Drone-as-a-service enables enterprises to avail of various services from drone companies. This removes the need for them to invest their own money in drone hardware and software, pilots, and pilot training programmes.
For example, a mining company wants to conduct a mapping and surveying operation. Using drones in this case would be very convenient and helpful. But, for this, the company will have to buy the associated hardware and hire or even train the pilots needed. And this would involve considerable costs.
Here drone-as-a-service facility comes into play. The miner can go to a drone company, which already has the hardware, software and human resources at hand. This drone company will then use its resources to conduct the mapping and surveying operation, in the form of services rendered, for the miner.
According to the government, the drone services industry is slated to grow to over Rs 30,000 crore in the coming three years and create over 500,000 jobs.
On a related note, drone-related courses for skilling will start at select Industrial Training Institutes across all states. The government has said that it would also promote the use of ‘Kisan Drones’ for the purposes of crop assessment, spraying of insecticides, and digitization of land records.
So, what are the applications of drone-as-a-service?Let us look at how it can be used in agriculture.
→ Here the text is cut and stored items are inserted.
First-principles data

| crystal | symmetry | theory | ΔE_f [eV per atom] | measured |
|---|---|---|---|---|
| BaNaSbO₃ | P6₃ | DFT (PBE) | -1.86 | - |
| TiCl3 | C2/m | DFT (PBE) | -1.65 | TiCl3 (phase not stated): formation enthalpy -722.1 kJ/mol, or -1.871 eV/atom (298 K) |
| VCrLa₂O₆ | P2₁/c | r2SCAN meta-GGA | -3.23 | - |
| CrMnOCl₅ | P1 | r2SCAN+rVV10 | -1.46 | - |
| NaMn2SbO6 | C2/m | r2SCAN meta-GGA | -1.84 | - |
| K2Mn5Sb4 | P-4m2 | r2SCAN meta-GGA | -0.36 | - |
| PtLaSi | P6₃/mmc | r2SCAN meta-GGA | -1.22 | - |
| CdTlIBr₂ | I4/mcm | r2SCAN+rVV10 | -0.88 | - |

Simulation summary

compound; system; functional; remark; bonded Ni–H distance [Å]; minimum bond distance r_min(Ni–Si) [Å]; distance from Ni to its farthest bonded Si neighbor [Å]; nickel–silicon bond distance to the adsorbate [Å]
clean NiSi(010) (Pnma setting, b the shortest axis); "surface Ni atom (bonded to H and 4 Si, and to Si of the adsorbate; 0.2 Å above the adsorbate-free surface's top heavy atom; one of 2 alike) beside intact adsorbed trisilylamine, θ = 0.89 nm⁻²"; r2SCAN+rVV10; "the thin slab distorts; the surface is metastable, as it has a lower form; partly dissociated, with a bond stretched by over 18%; at best metastable, as a reacted form is lower"; 1.59; 2.25; 2.41; 2.21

Computed values

crystal; symmetry; case; theory; calculated smallest direct gap [eV]
(100) K3VO4 surface; I-42m; 13.9 Å thick film; HISS; 4.966
MgLa2HfO6; -; (11-20) film, around 11 angstroms thick, outermost oxygen swapped out for sulfur; HSEsol+SOC; 4.145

First-principles data

orthorhombic Ti₂SiAs (space group Cmcm) was studied in r²SCAN, where its formation energy per atom equals -0.88 eV atom⁻¹.
CaCrO3 (space group Pnma) was studied in r²SCAN, where its formation energy per atom equals -2.68 eV atom⁻¹.
monoclinic Ti₂O₃(SO₄) (space group C2/c) was studied in r2SCAN+rVV10, where its formation energy per atom equals -2.59 eV atom⁻¹.
Within r²SCAN, Fe2Se3 (space group P-3m1) is found to have a formation energy per atom of -0.31 eV atom⁻¹.
Within r2SCAN+rVV10, trigonal ordered AlGe₀.₅Si₀.₅Te₃ (space group P31m) is found to have a formation energy per atom of -0.31 eV atom⁻¹.
triclinic GaTi₃O₆ (space group P1) was studied in r2SCAN+U, where its formation energy per atom equals -2.91 eV atom⁻¹.
Within r2SCAN+U, monoclinic ZnCo₂HfO₆ (space group C2) is found to have a formation energy per atom of -2.07 eV atom⁻¹.
MgZrWN4 (space group P-1) (no spin) was studied in r²SCAN, where its formation energy per atom equals -1.03 eV atom⁻¹.
monoclinic Mg₃SiPN₅ (space group P2₁) was studied in r2SCAN+rVV10, where its formation energy per atom equals -1.24 eV atom⁻¹.
Within r2SCAN+rVV10, monoclinic Ti₂MoAs₅ (space group Cm) is found to have a formation energy per atom of -0.63 eV atom⁻¹.
HfCoSn (space group P-62m) was studied in r²SCAN, where its formation energy per atom equals -0.38 eV atom⁻¹.
Within r²SCAN, orthorhombic Sr₂FeAuS₄ (space group Cmcm) is found to have a formation energy per atom of -1.33 eV atom⁻¹.
orthorhombic CaFeMoO₄ (space group Pmc2₁) was studied in r2SCAN+U, where its formation energy per atom equals -2.28 eV atom⁻¹.
SrRu2SiBi2 (space group R-3m) was studied in r²SCAN, where its formation energy per atom equals -0.18 eV atom⁻¹.
Mn₃SnN antiperovskite was studied in r²SCAN, where its formation energy per atom equals -0.33 eV atom⁻¹.
monoclinic Cu₂TaO₃ (space group P2) was studied in r²SCAN, where its formation energy per atom equals -1.89 eV atom⁻¹.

[DFT-r2SCAN] amorphous InGaZnO4 of low density (4.75 g/cm³), Ga atom (with a share of the trapped electrons; neighbours O at 1.84, 1.87 and 1.90 Å; nearest metal In at 2.61 Å; 1.88 Å from the defect) at an O vacancy (charge 0; the missing O was bonded to 2 In and 1 Ga; nearest metals In at 1.5 Å, Ga at 1.9 Å, Zn at 3.0 Å, In at 3.1 Å and Ga at 3.4 Å) (remark: not checked against measurements; a learned potential made the glass; includes a lasting rearrangement of the glass; with the core hole its sign may differ): initial-state contribution to the Ga 1s binding energy shift from the average over Ga atoms in the defect-free film = -0.04 eV, initial-state Ga 1s core-level binding energy shift relative to the same atom in the defect-free structure = -0.04 eV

Drones can be hired for crop health monitoring, damage assessment, yield estimation, land preparation, irrigation planning, and crop counting.
Mining enterprises can use drone services for mine site planning, site monitoring and maintenance, mapping and surveying, inventory tracking, and live maps for accurate data capture.
Apart from agriculture and mining, sectors such as construction, energy and utilities, telecommunications, and oil and gas, among others, will find many applications for drone-as-a-service.